Workplace safety is sometimes an afterthought or viewed as a burden to getting a meaningful job done. A strong safety culture isn’t always shown by a couple of dusty signs that warn employees about loud noises.
Regardless of where your team presently ranks on the scale, you can create a strong safety culture and affect significant change in your company and team. Creating a culture of safety in the workplace goes a long way toward transforming both workers’ and management’s mindsets and actions.
Creating a safety culture in the workplace entails including all workers in the safety and health program, providing them with the training and tools to recognize good and bad safety practices, and making them feel comfortable advocating for their own safety and the safety of others around them. Employees should believe they have the authority to improve safety in their workplace and throughout the facility.
Any safety and health program requires the active engagement of workers and their representatives. Employees are frequently the most knowledgeable about potential hazards related to their jobs, and they have the most to gain from a successful program as well as the most to lose if the program fails. Successful programs tap into this knowledge base and use it to advance the safety culture in the workplace.
All personnel on a jobsite, including managers, supervisors, operators, and those employed by contractors, subcontractors, and temporary labor agencies, should take part. If there is a union, employee representatives should also engage in the program.
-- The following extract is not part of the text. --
Relaxed surfaces of GeSIn2 (Pna21)

Miller indices refer to the conventional cell with roughly a = 7.5 Å, b = 8.5 Å, c = 7.0 Å. A slab's termination, or an adsorbate's site, needn't be the most stable one. Unless it was free, the lattice is the bulk crystal's, which may come from another functional.

A (010) slab (8 Ge, 16 In and 8 S atoms), relaxed in r2SCAN:
32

Improving your company’s safety culture takes time. Building a safety culture takes a strong foundation, time, and a dedication to safety. A comprehensive safety and health program should contain the following components:
Encouragement, as well as participation in the program;
Willingness to report concerns about safety and health;
Access to safety and health information as well as education;
The absence of the fear of retaliation;
The ability to halt work that they believe is hazardous;
Encourage them to share their experiences.
Encouraging participation within your organization begins with effectively communicating safety rules. Once your employees understand the safety standards, they will be able to assist in the establishment, operation, evaluation, and improvement of the safety and health program. Team engagement may be enhanced by not just enhancing safety discussions between workers and management but also by demonstrating to workers how they can help keep each other safe.
Workers should feel at ease expressing feedback and reporting safety or health issues. Maintaining an open-door policy that enables workers to communicate with managers about safety and give suggestions is a smart way to do this. Communication among coworkers is equally crucial and should be encouraged!
Conversations among coworkers about potential problems may bring to light further risks that workers were unaware of or did not foresee. Establish a location in the plant where employees can report safety issues, near-misses, or ideas.
Workers can only fully participate in the program if they have access to the knowledge they need to engage effectively and have opportunities to participate in all phases of program design and implementation. Communicate with employees about positions on the site’s Safety Committee or inform them about the safety reporting lockbox so they are aware of the program’s prospects.
Post notices on bulletin boards or on the canteen’s televisions to promote worker awareness of these options. Workers should encourage one another to learn more about workplace safety problems and best practices so that they can better protect one another from hazards.
Supervisors should discuss risk assessments with workers on specific jobs so that workers are aware of the hazards and the safeguards in place to protect themselves and their coworkers. Workers who are aware of the hazards and controls can look out for one another if they notice someone conducting an unsafe act or if they just forgot to utilize their local exhaust ventilation or put on their chemical-resistant gloves.
All employees should have the authority to begin or request the temporary suspension or shutdown of any work activity or operation that they consider dangerous. Allowing your staff to come forward and inquire about probing risky circumstances is a smart practice, even if it may result in decreased production for that day, because they will know the most about what is and is not “normal” for a task. Employees should remind one another not to prioritize production over safety, regardless of the pressure or deadline.
Encourage employees to participate in all elements of the safety program, including reporting safety problems and proposing ideas to make a process safer, to strengthen your company’s safety culture. Make certain that staff have access to information such as risk assessments, how to report safety hazards, and how previously reported safety problems were addressed.
Management should make workers feel comfortable sharing safety concerns and should address them as soon as possible. Management should never retaliate against an employee who reports an injury or illness or raises a safety concern. Encourage staff to share their health and safety stories from previous experiences to empower them. The safety program will thrive and be sustained for years to come if these best practices for improving the safety culture are followed.